Easter surely isn’t the most obvious choice of holidays to build a horror movie around.
However, thanks to films including the Russ Meyer-indebted slasher Easter Bunny, Kill! Kill! and writer/director Nicholas McCarthy’s delightfully effed-up segment in the 2016 anthology Holidays, it hasn’t exactly been underrepresented in the genre, either (heck, you can even throw Mel Gibson’s Passion of the Christ, with its Herschell Gordon Lewis-level gruesomeness, onto that list if you want).
Thus, it’s hard to describe the (wonderfully named) comedy-horror feature Rottentail as particularly original, though its Easter-Bunny-gone-bad premise is a fun one, nonetheless. If had it been adhered to with a bit more commitment, in fact, the movie might have become an annual favorite – something, perhaps, for Resurrection Sunday stoners to enjoy while the family’s off at church. Unfortunately, the film just doesn’t seem to fully trust the notion that a rampaging, revenge-driven man-bunny hybrid is enough to hang a movie on. It ends up being as overstuffed yet ultimately disappointing as a particularly lackluster Easter basket – not enough delicious Cadbury Creme Eggs to go around, and far too much of that crappy plastic grass that you’ll be vacuuming up long after Mother’s Day.
“…Peter is bitten by one of his crazed colleagues’ experimental mutated bunnies…”
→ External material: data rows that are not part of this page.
Computed values

| Formula | Symmetry | Theory | Magnetisation [T] |
|---|---|---|---|
| chromous orthosilicate | Fddd | r2SCAN+U | 0.00 |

When HfO2 [Pbca] is calculated with fully quasi-harmonic phonons in HSE06 (with r²SCAN's k-mesh correction), the HSE06 fully quasi-harmonic mean linear CTE at 300 K is 5.5 ×10⁻⁶ K⁻¹. As measured, HfO2 (monoclinic, P21/c) has a linear thermal expansion coefficient of 6.3 10⁻⁶/K (298 to 1773 K).
We ran fully quasi-harmonic phonons in HSE06 (with r²SCAN's k-mesh correction) on AlCoO3 [R3c] and found that its HSE06 fully quasi-harmonic mean linear CTE at 300 K is 4.9 ×10⁻⁶ K⁻¹.
When SnZnN2 [P-4m2] is calculated with fully quasi-harmonic phonons in HSE06 (with r²SCAN's k-mesh correction), the HSE06 fully quasi-harmonic mean linear CTE at 300 K is 4.5 ×10⁻⁶ K⁻¹.
When ZrSiO4 [I41/amd] is calculated with fully quasi-harmonic phonons in HSE06 (with r²SCAN's k-mesh correction), the HSE06 fully quasi-harmonic mean linear CTE at 300 K is 2.9 ×10⁻⁶ K⁻¹. As measured, it has a linear thermal expansion coefficient of 4.62 10⁻⁶/K (zircon, 298 to 1273 K).
We ran fully quasi-harmonic phonons in HSE06 (with r²SCAN's k-mesh correction) on Mg4B6O12Te [I-43m] and found that its HSE06 fully quasi-harmonic mean linear CTE at 300 K is 2.6 ×10⁻⁶ K⁻¹.
We ran fully quasi-harmonic phonons in HSE06 (with r²SCAN's k-mesh correction) on Cu and found that its HSE06 fully quasi-harmonic mean linear CTE at 300 K is 20.2 ×10⁻⁶ K⁻¹. In experiments on it, the linear thermal expansion coefficient is 16.6 10⁻⁶/K.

## Ti₂NbSi₂C₅ [P3m1], neutral native niobium interstitial, 30-atom cell
PBEsol results
remark: doubtful: the cells may differ in a second way, such as a distortion that only some of them made, so their differences needn't come from the stated change
electronic density of states near the Fermi level (within about 0.4 eV): 0.221 states/eV per atom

Adapted from a graphic novel by David C. Hayes and Kevin Moyers, Rottentail begins as the story of a socially awkward scientist named Peter Cotten (Corin Nemec), who works for a heartless mega-corp using laboratory rabbits to perfect a super-powerful fertility serum (rabbits, of course, being very well-known for their reproductive capabilities). Unfortunately, Peter is bitten by one of his crazed colleagues’ experimental mutated bunnies – it looks like a distant cousin of the Sumatran Rat Monkey from Peter Jackson’s Dead-Alive – and he quickly begins transforming into something out of a demented David Cronenberg version of Watership Down. Still lusting after his high-school crush (Dominique Swain) and thirsting for vengeance on the now-grown-up bully who murdered his beloved pet rabbit, Peter re-christens himself “Rottentail” and returns to his hometown of Easter Falls to raise hell.
That is, again, a silly but suitable setup for an enjoyably trashy piece of cinematic junk food, but Rottentail tosses so many needless extra villains, uninteresting side-plots, and other assorted nonsense into the mix, viewers don’t get nearly enough of what they showed up for. By the film’s manic final act – which includes an ersatz Sergio Leone showdown, superhero battles, a ton of stock footage, and even a trip to hell – it’s pretty hard to make heads or (cotton)tails out of what’s going on, and even harder to care about any of it.
“…fun to see former TV teen heartthrob Nemec…ham it up as an over-the-top horror-heavy.”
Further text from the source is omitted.